I did not buy my daughter a single one of her zillion pink outfits—they simply poured in after her birth and for her birthday. I don't want to seem ungrateful--it was really thoughtful of everyone, and generous. But I was also freaked out by all that pink.
There’s nothing wrong with pink. All colors are wonderful in their own way. But why does a little girl have to have all pink? (My daughter looks best in peachy-orange or blue). It’s not that I don’t want any gender encoding at all…I mean, the girl does wear dresses on Shabbat. But that doesn’t mean we have to buy into the entire girly-girl of girlness stereotype.
It was fun to discover that until the twentieth century, pink was considered a boy’s color, and blue a girl’s. I’m so glad that in Israel pink does not carry with it the immense weight and pressure to be cutesy and princess-y that it does in the States. That baby boys wear it (apparently) if they (or their parents) feel like it.

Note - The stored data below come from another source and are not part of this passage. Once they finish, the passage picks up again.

Task: estimate the r2SCAN result for Y<sub>2</sub>MgRh<sub>4</sub>Si<sub>3</sub> (P-4m2).
Answer: Y 4d contribution to N(E<sub>F</sub>) in states per eV per Y atom 0.96, Rh 4d contribution to N(E<sub>F</sub>) in states per eV per Rh atom 0.46 and Si 3p contribution to N(E<sub>F</sub>) in states per eV per Si atom 0.57

Q: What does r2SCAN give for Ti<sub>10</sub>MnSb<sub>5</sub> (I422)?
A: The Ti 3d contribution to N(E<sub>F</sub>) in states per eV per Ti atom is 0.97, the Mn 3d contribution to N(E<sub>F</sub>) in states per eV per Mn atom is 0.65, the Sb 5s contribution to N(E<sub>F</sub>) in states per eV per Sb atom is 0.008 and the Sb 5p contribution to N(E<sub>F</sub>) in states per eV per Sb atom is 0.064.

Q: What does r2SCAN give for Y<sub>4</sub>ZnIn<sub>3</sub> (P4/mmm)?
A: The Y 4d contribution to N(E<sub>F</sub>) in states per eV per Y atom is 0.77, the Zn 3d contribution to N(E<sub>F</sub>) in states per eV per Zn atom is 0.014, the In 5s contribution to N(E<sub>F</sub>) in states per eV per In atom is 0.031 and the In 5p contribution to N(E<sub>F</sub>) in states per eV per In atom is 0.16.

Task: estimate the r2SCAN result for Dy<sub>2</sub>Co<sub>3</sub>Si<sub>5</sub> (Ibam).
Answer: Dy 5d contribution to N(E<sub>F</sub>) in states per eV per Dy atom 0.46, Co 3d contribution to N(E<sub>F</sub>) in states per eV per Co atom 0.72 and Si 3p contribution to N(E<sub>F</sub>) in states per eV per Si atom 0.22

Task: estimate the r2SCAN result for Ta6Mo3Ir (P21/m).
Answer: Ta 5d contribution to N(E<sub>F</sub>) in states per eV per Ta atom 0.42, Mo 4d contribution to N(E<sub>F</sub>) in states per eV per Mo atom 0.47 and Ir 5d contribution to N(E<sub>F</sub>) in states per eV per Ir atom 0.29

Task: estimate the r2SCAN result for Mg<sub>9</sub>In<sub>4</sub> (I4/m).
Answer: In 5s contribution to N(E<sub>F</sub>) in states per eV per In atom 0.093 and In 5p contribution to N(E<sub>F</sub>) in states per eV per In atom 0.47

Task: estimate the r2SCAN result for La<sub>3</sub>RuGa (Pnma).
Answer: La 5d contribution to N(E<sub>F</sub>) in states per eV per La atom 0.60, La 4f contribution to N(E<sub>F</sub>) in states per eV per La atom 0.067, Ru 4d contribution to N(E<sub>F</sub>) in states per eV per Ru atom 0.31, Ga 4s contribution to N(E<sub>F</sub>) in states per eV per Ga atom 0.019 and Ga 4p contribution to N(E<sub>F</sub>) in states per eV per Ga atom 0.32

Q: What does r2SCAN give for FeNi<sub>2</sub>Pt<sub>6</sub> (P4<sub>2</sub>/mnm)?
A: The Fe 3d contribution to N(E<sub>F</sub>) in states per eV per Fe atom is 0.20, the Ni 3d contribution to N(E<sub>F</sub>) in states per eV per Ni atom is 0.81 and the Pt 5d contribution to N(E<sub>F</sub>) in states per eV per Pt atom is 0.49.

Q: What does r2SCAN give for La<sub>6</sub>Co<sub>2</sub>Ru (C2/m)?
A: The La 5d contribution to N(E<sub>F</sub>) in states per eV per La atom is 0.72, the La 4f contribution to N(E<sub>F</sub>) in states per eV per La atom is 0.066, the Co 3d contribution to N(E<sub>F</sub>) in states per eV per Co atom is 0.30 and the Ru 4d contribution to N(E<sub>F</sub>) in states per eV per Ru atom is 0.17.

Q: What does r2SCAN give for Pd2AgSb2 (C2/m)?
A: The Pd 4d contribution to N(E<sub>F</sub>) in states per eV per Pd atom is 0.23, the Ag 4d contribution to N(E<sub>F</sub>) in states per eV per Ag atom is 0.049, the Sb 5s contribution to N(E<sub>F</sub>) in states per eV per Sb atom is 0.057 and the Sb 5p contribution to N(E<sub>F</sub>) in states per eV per Sb atom is 0.44.

Q: What does r2SCAN give for ScCuZn<sub>2</sub> (Fm-3m)?
A: The Sc 3d contribution to N(E<sub>F</sub>) in states per eV per Sc atom is 0.84, the Cu 3d contribution to N(E<sub>F</sub>) in states per eV per Cu atom is 0.14 and the Zn 3d contribution to N(E<sub>F</sub>) in states per eV per Zn atom is 0.009.

Task: estimate the r2SCAN result for SrCoZn11 (C2/m).
Answer: Sr 4d contribution to N(E<sub>F</sub>) in states per eV per Sr atom 0.73, Co 3d contribution to N(E<sub>F</sub>) in states per eV per Co atom 0.68 and Zn 3d contribution to N(E<sub>F</sub>) in states per eV per Zn atom 0.007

DFT results

Q: What does transition-state theory on rev-vdW-DF2//r2SCAN+rVV10 give for tetrakis(dimethylamido)hafnium adsorbed on a full inhibitor layer of aniline (bound by aniline → C6H6N* + ½ H2; 2.0 per nm²), less one molecule per cell, on clean W(110) (supercell area 1.48 nm², p_gas = 10 Pa) (remark: not checked against measurements; with estimated vibrations)?
A: The log10 of the equilibrium fractional coverage by the intact molecule, ignoring reactions (250 °C) is -0.1.

Q: What does HISS give for titanium on the silicon site complexed with a vacant carbon site in 4H-SiC (C_h–Si_k site pair, total magnetization 1 μ_B (q = -1) and 0 μ_B (q = -2)) (remark: such values missed their lab check)?
A: The vertical emission energy if radiative (electron capture at charge -1) is 0.50 eV, the vertical photoionization energy (electron release from charge -2) is 1.44 eV, the vertical emission energy if radiative (hole capture at charge -2) is 2.24 eV and the vertical photoionization energy (hole release from charge -1) is 3.19 eV.

Task: estimate the DFT-PBEsol result for wurtzite ZnO doped with 25% Be on the cation sites ((0001) film, ε_xx = ε_yy = +2%, single SQS cell (Zn36Be12O48), single ferroelectric domain) (remark: not checked against measurements).
Answer: elastic constant C11 219 GPa, elastic constant C12 109 GPa, elastic constant C13 103 GPa, elastic constant C33 213 GPa and elastic constant C44 53 GPa

Task: estimate the LAK on r2SCAN geometries result for an O atom (bonded to 1 In and 2 Ga; 3.12 Å from the defect) at interstitial H (charge +1; as a hydroxyl; nearest metals Ga at 2.5 Å, Zn at 2.5 Å, In at 3.0 Å, Ga at 3.4 Å and In at 3.4 Å) in amorphous InGaZnO_x (In/Ga/Zn molar ratio 1/4/1) (remark: such values missed their lab check; a learned potential made the glass).
Answer: quadrupole coupling C_Q of ¹⁷O 5.02 MHz

Q: What does a collision-limit estimate on r2SCAN-D4//PBE0-D3(BJ) give for the gas-phase reaction Ge(acac)2 → Ge(acac) + acac (acac: acetylacetonato) (remark: not checked against measurements)?
A: The log10 of an upper bound on the high-pressure rate constant in s⁻¹ (200 °C) is -16.4, the log10 of an upper bound on the high-pressure rate constant in s⁻¹ (300 °C) is -9.9 and the log10 of an upper bound on the high-pressure rate constant in s⁻¹ (400 °C) is -5.4.

Q: What does ωB97M-V//ωB97X-D3(BJ) give for the gas-phase dissociative electron attachment e⁻ + BCl(OEt) → B(OEt)⁻ (as loosely held pieces) + Cl (remark: not checked against measurements)?
A: The thermochemical threshold energy at 0 K is 2.25 eV.

Task: estimate the HSE06-D3(BJ)//r2SCAN+rVV10 result for the reaction Ru(C5H5)* + H2 → RuH* + CpH on hydroxylated monoclinic ZrO2(-111), with 4.5 bridging OH per nm², carrying the product of O-H* + RuCp2 → O-Ru(C5H5)* + CpH (1.33 nm² surface unit cell) (remark: not checked against measurements; the precursor's own reaction is doubtful).
Answer: reaction energy (from the separated reactants to the adsorbed products) 0.26 eV, reaction energy (from the separated reactants to the separated products) 3.30 eV and desorption energy of the gaseous product 3.04 eV

Task: estimate the r2SCAN + transition-state theory with r2SCAN vibrations result for TiSi [Pnma] (0.2 at.% excess Ti) (remark: this method missed its lab check on diffusion in compounds; leaves out a mechanism that could be faster; uses lower magnetic states in which it wasn't relaxed; a lower path may exist).
Answer: Arrhenius activation energy at 300 °C of the net-transport (not tracer) diffusivity of Ti (along b) 1.54 eV, log10 of the net-transport (not tracer) diffusivity of Ti in cm²/s at 100 °C (along b) -26.3, log10 of the net-transport (not tracer) diffusivity of Ti in cm²/s at 300 °C (along b) -19.0, log10 of the net-transport (not tracer) diffusivity of Ti in cm²/s at 400 °C (along b) -17.0, prefactor of the net-transport (not tracer) diffusivity of Ti (along b) 4e-06 cm²/s and activation volume of the net-transport (not tracer) diffusivity of Ti (along b) 0.29 atomic volumes

Task: estimate the DFT-r2SCAN result for phosphorus on the oxygen site in beta-Ga2O3 (lowest formation energy configuration for each q) (remark: its two charges lie on unlike sites or axes; not checked against measurements).
Answer: transition level above valence band (+1/-1) 2.24 eV, pressure coefficient of the transition level's height above the valence band (+1/-1) -1 meV/GPa and pressure coefficient of the transition level's depth below the conduction band (+1/-1) 46 meV/GPa

Task: estimate the DFT-r2SCAN result for an In atom (with a share of the trapped electrons; neighbours O at 2.24, 2.24, 2.26, 2.32 and 2.41 Å; nearest metal In at 3.04 Å; 1.75 Å from the defect) at an O vacancy (charge 0; the missing O was bonded to 3 In; nearest metals In at 1.5 Å, In at 1.8 Å, In at 3.0 Å, In at 3.6 Å and In at 3.7 Å) in In2O3 in the amorphous phase (remark: such values missed their lab check, which had only other elements; a learned potential made the glass).
Answer: quadrupole coupling C_Q of ¹¹⁵In 189 MHz and field-gradient asymmetry η 0.64

Task: estimate the PBE0-D3(BJ)/SMD//B3LYP-D4 result for the aqueous oxidation of the Si-H bond of Si(SiH3)F2-H (a cluster model of silicon) by HO2⁻ (3 further explicit waters, etchant at 1 mol/L, multistep oxidation) (remark: this method missed its lab check).
Answer: Gibbs energy barrier at 25 °C (largest rise from the reactants or any minimum reached first) 51.0 kJ/mol and log10 of the Eyring rate per bond in s⁻¹ (25 °C, 1 mol/L of etchant) 3.9

Task: estimate the transition-state theory on optB88-vdW//r2SCAN+rVV10 result for tetrakis(dimethylamido)hafnium adsorbed on a full inhibitor layer of benzotriazole (bound by benzotriazole + OH* → C6H4N3* + H2O; 2.1 per nm²) on amorphous SiO2 with 4.1 OH per nm² (1.45 nm² cell, gas at 10 Pa) (remark: not checked against measurements; one patch of a glass that a learned potential made; the slab has a lower form; with estimated vibrations).
Answer: log10 of the equilibrium fractional coverage by the intact molecule, ignoring reactions (250 °C) -4.2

It’s wonderful to be in Israel and to have all colors liberated from the social and cultural associations they carry for me. Apparently red is the Israeli pink. But I don’t care. If I dress my girl in a red shirt and denim overalls, and Israelis judge that to be feminine, well, good for us all. Denim holds up pretty well when my dainty but intensively active and curious child climbs on rocks, chairs, tables, stairs, digs in sand, bolts out of buildings on her hands and knees, and can’t keep her hands off of things with wheels—particularly if they’re covered in oily dirt.
Although I would prefer strangers to comment on my daughter’s engagement with the world rather than her looks, I’m glad that both sexes get the same amount of beauty compliments in Israel, at least as babies.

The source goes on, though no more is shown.